Section 110000 of the bill reiterates any changes to the tax code are to be interpreted as amendments to the Internal Revenue Code of 1986. Other sections, including 110005 and 110006, specify changes to how deductions are calculated and how income thresholds interact with those deductions. These mechanisms are consistent with the language used in franchise accounting strategies.
According to the Joint Committee on Taxation, the clause affecting amortisation deductions is expected to raise $991 million in new revenue over the next decade.
Valuations and cash flow under pressure
The reduced tax benefit could affect how investors approach future franchise deals. Under the current tax code, amortisation of intangible assets allows owners to deduct large portions of a team’s acquisition cost over time, improving post-tax returns and increasing the appeal of buying high-value clubs.

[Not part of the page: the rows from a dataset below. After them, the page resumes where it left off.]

First-principles data

[CHGNet 0.3.0+D3(BJ) (machine-learned potential)] cubic perovskite ZrBaO₃, ε_biax = -2.25% in the (001) plane: volume = 14.7 Å³/atom; vs measured: unstrained ZrBaO3 (Pm-3m): volume 14.73 Å³/atom (diffraction)
[rSCAN] rock-salt LaS [Fm-3m]: volume = 25.5 Å³/atom; vs measured: volume 24.24 Å³/atom (diffraction)
[PBE] ZrTi2 [P6/mmm]: density of states within about 0.2 eV of the Fermi level = 1.103 states/eV per atom, mean Fermi velocity = 2.422 10⁵ m/s
[PBEsol] TiW₃ZrC₅ [R3m, rhombohedral], ε_biax = +2.4% in the (0001) plane (remark: doubtful): energy relative to the unstrained cell = 19.39 meV/atom
[PBE] InSc₅N₆ [P2/m, monoclinic], +1% strain applied along the [010] axis: longest distance from N to its first shell of neighbours = 2.339 Å, mean transverse strain = -0.197 %
[GW (G0W0 from PBE)] ZnSe: calculated band gap = 2.39 eV; vs measured: band gap 2.8 eV (0 K)
[PBEsol] GaGeSbSe₄ [I4̄m2, tetragonal], at a pressure of 6 GPa: density of states within about 0.2 eV of the Fermi level = 0.279 states/eV per atom
[PET-MAD-S 1.6 (machine-learned potential)] PbSi4CGe4 [R3m]: shear modulus (Hill average) = 19.09 GPa, Young's modulus (Hill average) = 50.71 GPa, elastic constant C11 = 115.2 GPa, elastic constant C12 = 38.01 GPa, elastic constant C13 = 23.39 GPa, elastic constant C33 = 64.86 GPa
[PBE] Ga₅PAs₂Sb₂ [R3m, rhombohedral], at a pressure of 4.5 GPa: volume = 23.8 Å³/atom
[revTPSS] L21 SnMnNi₂: calculated band gap = 0.00 eV
[rev-vdW-DF2] 2H-WTe₂: calculated band gap = 0.78 eV; vs measured: WTe2 (1T', 6-layer polytype): band gap 0.06 eV (quantum spin Hall monolayer on bilayer graphene/6H-SiC, ARPES)
[PBE+D3(BJ)] ordered WS₁.₂₅Se₀.₇₅ [Cm, monoclinic], ordered, space group Cm, 35% unlike pairs: calculated smallest direct gap = 1.185 eV
[r2SCAN] MoNbO₄ [C2/m, monoclinic], ε_biax = +1.2% in the (010) plane: longest distance from Nb to its first shell of neighbours = 2.086 Å, strain normal to the (010) plane = -0.288 %
[r2SCAN] zincblende SnTe (remark: doubtful: it includes the strain energy of another functional's geometry): energy of formation = 0.06 eV/atom; vs measured: SnTe (NaCl structure (B1), Fm-3m): formation enthalpy -61.2 kJ/mol (298 K)
[PBEsol] TaZrPt2Te8 [P2/m]: density = 8.717 g/cm³, mean distance to the nearest neighbour = 2.739 Å, lattice constant a = 5.986 Å, lattice constant b = 7.861 Å, lattice constant c = 6.814 Å, β of the conventional cell = 90.79 °
[HSE06@PBE] Ga₄ZnCdO₈ [C2/m, monoclinic], ε_biax = -1% in the (001) plane: calculated smallest direct gap = 2.381 eV
[PBE] CrNaSe₂ [C2/m, monoclinic], at a pressure of 3 GPa (remark: not the ground state): volume = 19.9 Å³/atom; vs measured: CrNaSe2 (R-3m) at ambient pressure: volume 20.34 Å³/atom (4 K, diffraction)
[PBEsol] BaSrGe2O6 [P4/mmm]: density = 6.713 g/cm³, mean distance to the nearest neighbour = 2.078 Å, lattice constant a = 3.865 Å, lattice constant c = 7.720 Å, mean distance from the Ge site to its 6 nearest neighbours = 1.932 Å
[HSE06@PBE] La3AgSiS7 [P63]: calculated band gap = 3.42 eV
[PBE] bcc In, -2% strain applied along the [111] axis: density of states within about 0.2 eV of the Fermi level = 0.472 states/eV per atom, mean Fermi velocity = 14.51 10⁵ m/s, energy relative to the unstrained cell = 0.877 meV/atom, uniaxial stress, positive in tension = -0.448 GPa
[PBE] Cu2AlGaO4 [P-3m1]: bulk modulus = 159 GPa
[PBE] Al3ScN4 [P-43m], +0.8% uniaxial strain along [110]: volume = 11.7 Å³/atom
[r2SCAN] Ag2PdSn [Pm]: density of states within about 0.2 eV of the Fermi level = 0.350 states/eV per atom
[LDA] ordered Si₀.₅Ge₀.₅ [P3m1, trigonal]: elastic Debye temperature = 437.2 K
[rev-vdW-DF2] SnZnO₂ [P4mm, tetragonal], at a pressure of 6 GPa: lattice constant a = 3.836 Å, lattice constant c = 3.932 Å, density = 6.203 g/cm³, mean distance to the nearest neighbour = 2.058 Å, shortest distance from Zn to its first shell of neighbours = 2.005 Å, longest distance from Zn to its first shell of neighbours = 2.005 Å
[HSE06@PBE] InAl2B3N6 [Amm2]: calculated smallest direct gap = 2.981 eV
[rev-vdW-DF2] Sn₄S₃Se₄Te [P3m1, trigonal], -1.5% strain applied along the [0001] axis: volume = 25.4 Å³/atom
[SevenNet-l3i5 (machine-learned potential)] TiSi₃C₃Sn [P3m1, trigonal] (remark: without LO-TO splitting): top optical phonon = 811 cm-1
[SCAN] hexagonal close-packed Rh: volume = 13.5 Å³/atom; vs measured: Rh (Fm-3m): volume 13.75 Å³/atom (diffraction)
[PBE] rutile FeF2 [P42/mnm], +1% uniaxial strain along [001] (remark: doubtful): lowest optical phonon at the zone centre (negative if imaginary) = 83.67 cm⁻¹
[rigid-ion Morse (force field)] GeO2 [C2/m] (remark: doubtful: it relaxed to a cell whose proportions differ from the given one's by over 8%): shear modulus (Hill average) = 49.56 GPa, Young's modulus (Hill average) = 127.8 GPa; vs measured: GeO2 (amorphous): shear modulus 18.7 GPa (glass, listed for glass transition range); GeO2 (amorphous, glass): Young's modulus 43.3 GPa
[PBEsol] MnSe [P63/mmc], on the lattice of MnTe: net moment = 2.30 μB/atom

If passed, the OBBB would cut the allowable deduction in half for acquisitions completed after 1 January 2026. Reportedly, several advisers working with private equity groups said the change could make some acquisitions less attractive by reducing the scale of post-acquisition tax relief. The ability to offset taxable income from media rights, merchandise sales or stadium revenues is a key part of many buyers’ financial models.
Analysts quoted in Pillsbury Law’s industry note also warned that tighter post-tax returns may alter acquisition strategies. Buyers may respond by adjusting how they structure deals, extending holding periods, or lowering their valuation multiples to protect internal rate of return (IRR) targets. This is particularly relevant for private equity firms, which often use structured credit and leverage to finance sports assets.
A reduced amortisation allowance would also affect debt-service coverage ratios, a key metric for lenders. Without the same level of deductible expenses, franchise cash flows may appear riskier to credit providers, potentially increasing borrowing costs or limiting the amount of debt investors can raise against a deal.
While many large franchise buyers are well-capitalised or backstopped by institutional funds, smaller consortiums or new market entrants may find it harder to compete on price without the same tax efficiency, which could affect market dynamics in upcoming franchise sales.
Pushback from the league offices
As reported by the New York Post, sports team owners have begun lobbying efforts in the Senate to remove or modify the amortisation clause.
Lobbyists for major leagues are seeking to preserve the existing tax treatment, viewing the proposal as a “targeted penalty on high-profile asset holders”.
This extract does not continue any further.